Exercise details
Which numbers are written in digits in the critical commentary on ocean acidification, leaving aside the 2 in "CO2"? List all of them with what each one refers to.

Source extract
------------

CRITICAL COMMENTARY ON THESE CLAIMS
- The essential argument made to relate ocean chemistry to human cause is that humans have been burning fossil fuels for 200 years and over that same period we have observed a gradual drop in oceanic pH and that therefore fossil fuel emissions must be the cause of the observed change in oceanic pH. This argument for causation is inadequate and unacceptable.
- In related posts [LINK] [LINK] we test this causation hypothesis with detrended correlation analysis and also with a mass balance. It is true that correlation does not prove causation but the argument we use in the test is that though correlation does not prove causation, causation implies correlation and therefore without the correlation the causation hypothesis has no empirical support.
- The causation is tested with detrended correlation analysis at an annual time scale in a related post [LINK] with ocean acidification data comprising 124,813 measurements of ocean CO2 concentration expressed in millimoles per liter (MM/L) 1958 to 2014 provided by the Scripps Institution of Oceanography. If fossil fuel emissions are responsible for the observed ocean acidification, we expect to find a correlation between the rate of emissions and changes in oceanic inorganic CO2 at an annual time scale. In the correlation test we find no evidence that changes in oceanic CO2 are related to fossil fuel emissions at an annual time scale.
- A further test of the causation hypothesis that ocean acidification are caused by fossil fuel emissions is carried out in terms of a mass balance [LINK] . Here too, we find no evidence of causation because fossil fuel emissions do not contain the amount of CO2 needed to explain changes in oceanic pH. We conclude from this analysis that there is no empirical evidence to support the usual assumption in climate science papers on ocean acidification, such as the Alfred Wegener Institut paper presented here, that ocean acidification can be understood in terms of fossil fuel emissions or that ocean acidification can be attenuated by taking climate action in for form of reducing or eliminating the use of fossil fuels.

------------

Dataset excerpts
Calculated properties

Q: What does r²SCAN give for Ge-doped monoclinic Hf₀.₅Zr₀.₅O₂ (P21/c) with 6.25% of cation sites substituted (epitaxial constraint: polar phase (111), biaxial strain +3%, orientation of lowest energy for this phase, 1 SQS, Hf₁₅Zr₁₅Ge₂O₆₄) (remark: not checked against measurements)?
A: The mean static permittivity (at fixed strain) is 20.5, the static permittivity normal to the film (at fixed strain, with its long axis at about 55° to the film's normal, its twofold axis at about 55° to the film's normal and the normal within its obtuse angle) is 20.1, the mean optical permittivity is 4.78, the lowest principal static permittivity (at fixed strain) is 16.6, the middle principal static permittivity (at fixed strain) is 21.0 and the highest principal static permittivity (at fixed strain) is 23.8.

Task: estimate the GGA-PBEsol result for t-phase HfO₂ (space group P42/nmc) (in-plane lattice fixed to the polar phase's (101) plane at +3% biaxial strain, most stable orientation of this phase) (remark: the same calculation in r2SCAN+rVV10 missed its lab check; the tetragonal cell is distorted, and is tetragonal only on average).
Answer: mean static permittivity (at fixed strain) 26.1, static permittivity normal to the film (at fixed strain, with its fourfold axis at about 45° to the film's normal) 23.9, lowest principal static permittivity (at fixed strain) 19.6, middle principal static permittivity (at fixed strain) 27.8 and highest principal static permittivity (at fixed strain) 31.0

Q: What does r2SCAN+rVV10 with PBEsol's Born charges and ε∞ give for a rutile cell of 8 TiO₂ formula units with 1 Ti replaced with Mg and 1 O atom removed (T = 0 K, single domain, strain fixed at the zero-stress geometry, most favorable configuration found, SG Cm, ideal rutile cell axes, a ≤ b) (remark: this method missed its lab check; undoped rutile TiO2 comes out much too soft)?
A: The mean static permittivity is 78.8, the static permittivity along a is 69.1, the static permittivity along b is 69.1 and the static permittivity along c is 98.2.

Q: What does r2SCAN+rVV10 give for t-phase (P42/nmc) Hf₀.₅Zr₀.₅O₂ with Y and Ga dopants on 3.12% and 3.12% of the cation sites and compensating vacancies on 1.56% of the O sublattice (0 GPa, Hf₁₅Zr₁₅YGaO₆₃ quasirandom supercell, single configuration) (remark: this method missed its lab check; the tetragonal cell is distorted, and is tetragonal only on average; linear only in small fields)?
A: The mean static permittivity (at fixed strain) is 41.9, the lowest principal static permittivity (at fixed strain) is 19.2, the middle principal static permittivity (at fixed strain) is 46.0 and the highest principal static permittivity (at fixed strain) is 60.6.

Q: What does HSE give for tetragonal P42/nmc ZrO₂ co-doped with La on 3.12% of cation sites and Cl on 1.56% of anion sites (0 GPa, Zr₃₁LaO₆₃Cl quasirandom supercell, single configuration) (remark: the same calculation in r2SCAN+rVV10 missed its lab check; the tetragonal cell is distorted, and is tetragonal only on average; functionals disagree widely)?
A: The mean static permittivity (at fixed strain) is 27.8, the lowest principal static permittivity (at fixed strain) is 18.3, the middle principal static permittivity (at fixed strain) is 32.1 and the highest principal static permittivity (at fixed strain) is 33.1.

Q: What does r²SCAN give for tetragonal (P42/nmc) Hf0.5Zr0.5O2 with Sm on 18.8% of the cation sites and compensating vacancies on 4.69% of the O sites (stress-free, one quasi-random Hf13Zr13Sm6O61 cell) (remark: the same calculation in r2SCAN+rVV10 missed its lab check; the tetragonal cell is distorted, and is tetragonal only on average; nearer to cubic than to tetragonal)?
A: The mean static permittivity (at fixed strain) is 32.6, the lowest principal static permittivity (at fixed strain) is 27.7, the middle principal static permittivity (at fixed strain) is 33.1 and the highest principal static permittivity (at fixed strain) is 37.1.

Q: What does LDA give for a rutile cell of 8 TiO₂ formula units with 2 Ti replaced with La and 1 O atom removed (lowest-energy configuration found, (001) film under 0% biaxial strain, space group P1, ideal rutile axes with a ≤ b, single domain, constant strain, 0 K) (remark: the same calculation in r2SCAN+rVV10 missed its lab check; the rutile cell is partly reconstructed; undoped rutile TiO2 comes out much too soft)?
A: The mean static permittivity is 22.9, the static permittivity normal to the film is 24.8, the static permittivity along a is 21.5, the static permittivity along b is 22.2 and the static permittivity along c is 24.9.

Q: What does r2SCAN+rVV10 give for Pca2_1 HfO₂:(Y,Si) with 12.5% Y and 6.25% Si on the cation sublattice and 3.12% charge-compensating V_O on the O sublattice (0 GPa, Hf₂₆Y₄Si₂O₆₂ quasirandom supercell, single configuration) (remark: the polar phase is strongly distorted)?
A: The mean static permittivity (at fixed strain) is 25.8, the static permittivity along the long axis a (at fixed strain) is 18.8, the static permittivity along b (at fixed strain) is 25.5 and the static permittivity along the polar axis c (at fixed strain) is 33.0.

------------

Your solution
- 200: the years over which humans have been burning fossil fuels
- 124,813: the measurements of ocean CO2 concentration in the ocean acidification data
- 1958: the first year of the period given for those data
- 2014: the last year of the period given for those data